Like Rip Van Winkle, I awoke from my seven year sleep slightly bewildered and anxious to see what changes had been made in the communications field. I was immediately struck by two things: nothing had changed and everything had changed. That is, the actual objectives of public relations and the fundamental strategies used to implement those objectives, remained the same. However, the actual tools used for the job had changed drastically. Let’s look at how technology has changed PR.
Now, for those of you who weren’t working at the turn of the century, I don’t want you to think we used to work hunched over small desks, writing our news releases longhand with quill pens by candlelight. No, we had computers (though laptops were rare) and Internet connections and e-mail. But it was still common to fax in releases for distribution and the coverage sent to us by media monitoring agencies were physical newspaper clippings, which had to be sorted, paper clipped and filed away in mammoth cabinets. I also remember working late into the night preparing media kits for an event taking place the following day: printing endless copies of news releases, bios and fact sheets, stapling and struggling to slot everything into flimsy company branded folders (and heaven forbid you find a typo after the fact because then you had to go through the whole process again).

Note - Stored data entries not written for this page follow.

Relaxed structures: Y2Ir3Ga

In Y2Ir3Ga, one Ga atom in 4 was replaced by Al, Zn or Ge. All runs used one cell of 24 atoms, in which the atoms and the lattice relaxed.

Y2Ir3Ga (R-3m), relaxed in HSE06:
{"group": "R-3m", "cell": {"a": 5.559, "c": 11.939}, "sites": [["Ga", "3a", 0, 0, 0], ["Ir", "9d", 0, 0.5, 0.5], ["Y", "6c", 0, 0, 0.3722]]}

Al substituting for Ga in Y2Ir3Ga (R-3m), 1 in 4, relaxed in r2SCAN:
{"group": "R-3m", "cell": {"a": 11.101, "c": 12.035}, "sites": [["Al", "3a", 0, 0, 0], ["Ga", "9e", 0, 0.5, 0], ["Ir", "18g", 0, 0.2503, 0.5], ["Ir", "18h", 0.0834, 0.1668, 0.165], ["Y", "6c", 0, 0, 0.3725], ["Y", "18h", 0.0001, 0.5, 0.3731]]}

Al substituting for Ga in Y2Ir3Ga (R-3m), 1 in 4, relaxed in PBEsol:
{"group": "R-3m", "cell": {"a": 10.998, "c": 12.027}, "sites": [["Al", "3a", 0, 0, 0], ["Ga", "9e", 0, 0.5, 0], ["Ir", "18g", 0, 0.2503, 0.5], ["Ir", "18h", 0.0834, 0.1668, 0.1652], ["Y", "6c", 0, 0, 0.3732], ["Y", "18h", 0.0003, 0.5001, 0.3737]]}

Al substituting for Ga in Y2Ir3Ga (R-3m), 1 in 4, relaxed in HSE06:
{"group": "R-3m", "cell": {"a": 11.127, "c": 11.911}, "sites": [["Al", "3a", 0, 0, 0], ["Ga", "9e", 0, 0.5, 0], ["Ir", "18g", 0, 0.2501, 0.5], ["Ir", "18h", 0.0833, 0.1665, 0.165], ["Y", "6c", 0, 0, 0.3716], ["Y", "18h", 0.0001, 0.5001, 0.6278]]}

Zn substituting for Ga in Y2Ir3Ga (R-3m), 1 in 4, relaxed in r2SCAN:
{"group": "R-3m", "cell": {"a": 11.072, "c": 12.081}, "sites": [["Ga", "9e", 0, 0.5, 0], ["Ir", "18g", 0, 0.25, 0.5], ["Ir", "18h", 0.0824, 0.1647, 0.1691], ["Y", "6c", 0, 0, 0.3743], ["Y", "18h", 0.0014, 0.5007, 0.6273], ["Zn", "3a", 0, 0, 0]]}

Zn substituting for Ga in Y2Ir3Ga (R-3m), 1 in 4, relaxed in PBEsol:
{"group": "R-3m", "cell": {"a": 10.971, "c": 12.066}, "sites": [["Ga", "9e", 0, 0.5, 0], ["Ir", "18g", 0, 0.2499, 0.5], ["Ir", "18h", 0.0824, 0.1648, 0.1689], ["Y", "6c", 0, 0, 0.3747], ["Y", "18h", 0.0015, 0.5007, 0.6267], ["Zn", "3a", 0, 0, 0]]}

Zn substituting for Ga in Y2Ir3Ga (R-3m), 1 in 4, relaxed in HSE06:
{"group": "R-3m", "cell": {"a": 11.094, "c": 11.975}, "sites": [["Ga", "9e", 0, 0.5, 0], ["Ir", "18g", 0, 0.2499, 0.5], ["Ir", "18h", 0.0824, 0.1648, 0.1697], ["Y", "6c", 0, 0, 0.3737], ["Y", "18h", 0.0012, 0.5006, 0.6282], ["Zn", "3a", 0, 0, 0]]}

Ge substituting for Ga in Y2Ir3Ga (R-3m), 1 in 4, relaxed in r2SCAN:
{"group": "R-3m", "cell": {"a": 11.091, "c": 12.048}, "sites": [["Ga", "9e", 0, 0.5, 0], ["Ge", "3a", 0, 0, 0], ["Ir", "18g", 0, 0.2496, 0.5], ["Ir", "18h", 0.0839, 0.1677, 0.1648], ["Y", "6c", 0, 0, 0.3724], ["Y", "18h", 0.0009, 0.5004, 0.3737]]}

Ge substituting for Ga in Y2Ir3Ga (R-3m), 1 in 4, relaxed in PBEsol:
{"group": "R-3m", "cell": {"a": 10.99, "c": 12.036}, "sites": [["Ga", "9e", 0, 0.5, 0], ["Ge", "3a", 0, 0, 0], ["Ir", "18g", 0, 0.2497, 0.5], ["Ir", "18h", 0.0839, 0.1678, 0.1647], ["Y", "6c", 0, 0, 0.3731], ["Y", "18h", 0.0009, 0.5004, 0.3744]]}

Ge substituting for Ga in Y2Ir3Ga (R-3m), 1 in 4, relaxed in HSE06:
{"group": "R-3m", "cell": {"a": 11.116, "c": 11.927}, "sites": [["Ga", "9e", 0, 0.5, 0], ["Ge", "3a", 0, 0, 0], ["Ir", "18g", 0, 0.2497, 0.5], ["Ir", "18h", 0.0838, 0.1677, 0.1643], ["Y", "6c", 0, 0, 0.3715], ["Y", "18h", 0.0009, 0.5005, 0.3729]]}

Relaxed structures: ScFe3Mn3Sn6

Biaxial strain was applied to ScFe3Mn3Sn6 in the (0001) plane. Positive strain is tensile. The atoms and the rest of the lattice relaxed, so that the only stress is the imposed one.

ScFe3Mn3Sn6 (P6mm), -0.75% biaxial strain in the (0001) plane, spin-polarized, relaxed in PBE (Quantum ESPRESSO):
{"group": "P6mm", "cell": {"a": 5.366, "c": 8.983}, "sites": [["Fe", "3c", 0, 0.5, 0.2467], ["Mn", "3c", 0, 0.5, 0.7535], ["Sc", "1a", 0, 0, 0.0001], ["Sn", "1a", 0, 0, 0.33], ["Sn", "1a", 0, 0, 0.6711], ["Sn", "2b", "1/3", "2/3", 0.0001], ["Sn", "2b", "1/3", "2/3", 0.499]]}

ScFe3Mn3Sn6 (P6mm), +0.75% biaxial strain in the (0001) plane, spin-polarized, relaxed in PBE (Quantum ESPRESSO):
{"group": "P6mm", "cell": {"a": 5.447, "c": 8.926}, "sites": [["Fe", "3c", 0, 0.5, 0.2471], ["Mn", "3c", 0, 0.5, 0.7531], ["Sc", "1a", 0, 0, 0.0006], ["Sn", "1a", 0, 0, 0.3306], ["Sn", "1a", 0, 0, 0.6705], ["Sn", "2b", "1/3", "2/3", 0.0005], ["Sn", "2b", "1/3", "2/3", 0.4984]]}

ScFe3Mn3Sn6 (P6mm), +1.5% biaxial strain in the (0001) plane, spin-polarized, relaxed in PBE (Quantum ESPRESSO):
{"group": "P6mm", "cell": {"a": 5.487, "c": 8.896}, "sites": [["Fe", "3c", 0, 0.5, 0.2472], ["Mn", "3c", 0, 0.5, 0.7529], ["Sc", "1a", 0, 0, 0.0008], ["Sn", "1a", 0, 0, 0.3308], ["Sn", "1a", 0, 0, 0.6703], ["Sn", "2b", "1/3", "2/3", 0.0007], ["Sn", "2b", "1/3", "2/3", 0.4982]]}

ScFe3Mn3Sn6 (P6mm), +1.5% biaxial strain in the (0001) plane, other dimensions held, spin-polarized, relaxed in PBE (Quantum ESPRESSO):
{"group": "P6mm", "cell": {"a": 5.487, "c": 8.955}, "sites": [["Fe", "3c", 0, 0.5, 0.2471], ["Mn", "3c", 0, 0.5, 0.753], ["Sc", "1a", 0, 0, 0.0009], ["Sn", "1a", 0, 0, 0.3306], ["Sn", "1a", 0, 0, 0.6705], ["Sn", "2b", "1/3", "2/3", 0.0007], ["Sn", "2b", "1/3", "2/3", 0.4981]]}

Needless to say, new technologies have greatly simplified many of these tasks. Cumbersome and time consuming media kits have been replaced with quick and convenient USB flash drives. Media monitoring is now done almost exclusively electronically which not only saves time but greatly reduces the risk of paper cuts. And news releases can now be set up and sent straight from your desk.
But it’s not just the fact these technological marvels have made our work lives easier that struck me. I was also surprised to see how much attitudes towards technology have changed. Back in the day it was customary to approach and pitch media over the phone – it was common to make contact via email, but most of them preferred to correspond by phone. Nowadays, most journalists much prefer to be reached through email, especially for initial contact.
Similarly, though the Internet was a great resource for finding or posting information, very few of my clients back then saw it as a means of effectively delivering their message. Print coverage far exceeded online mentions in terms of value and importance. So I was pleasantly surprised to see a major shift in attitude in this area. While print coverage, especially in major daily papers, continues to be coveted, online coverage is treated as just as important. A good visual representation of how technology has changed PR is displayed in this infographic picked up in a blog post by Ragan’s PR Daily.
What I find especially interesting, however, is how that attitude continues to change, especially with regards to social media. In the almost two years I’ve been back in the game I’ve seen a huge increase in Twitter and Facebook activities as companies begin to realize the opportunities that these new outlets offer. Some remain a bit hesitant to jump in but if there’s one thing my sabbatical and subsequent return have taught me is that things do change and sometimes, they’re for the better.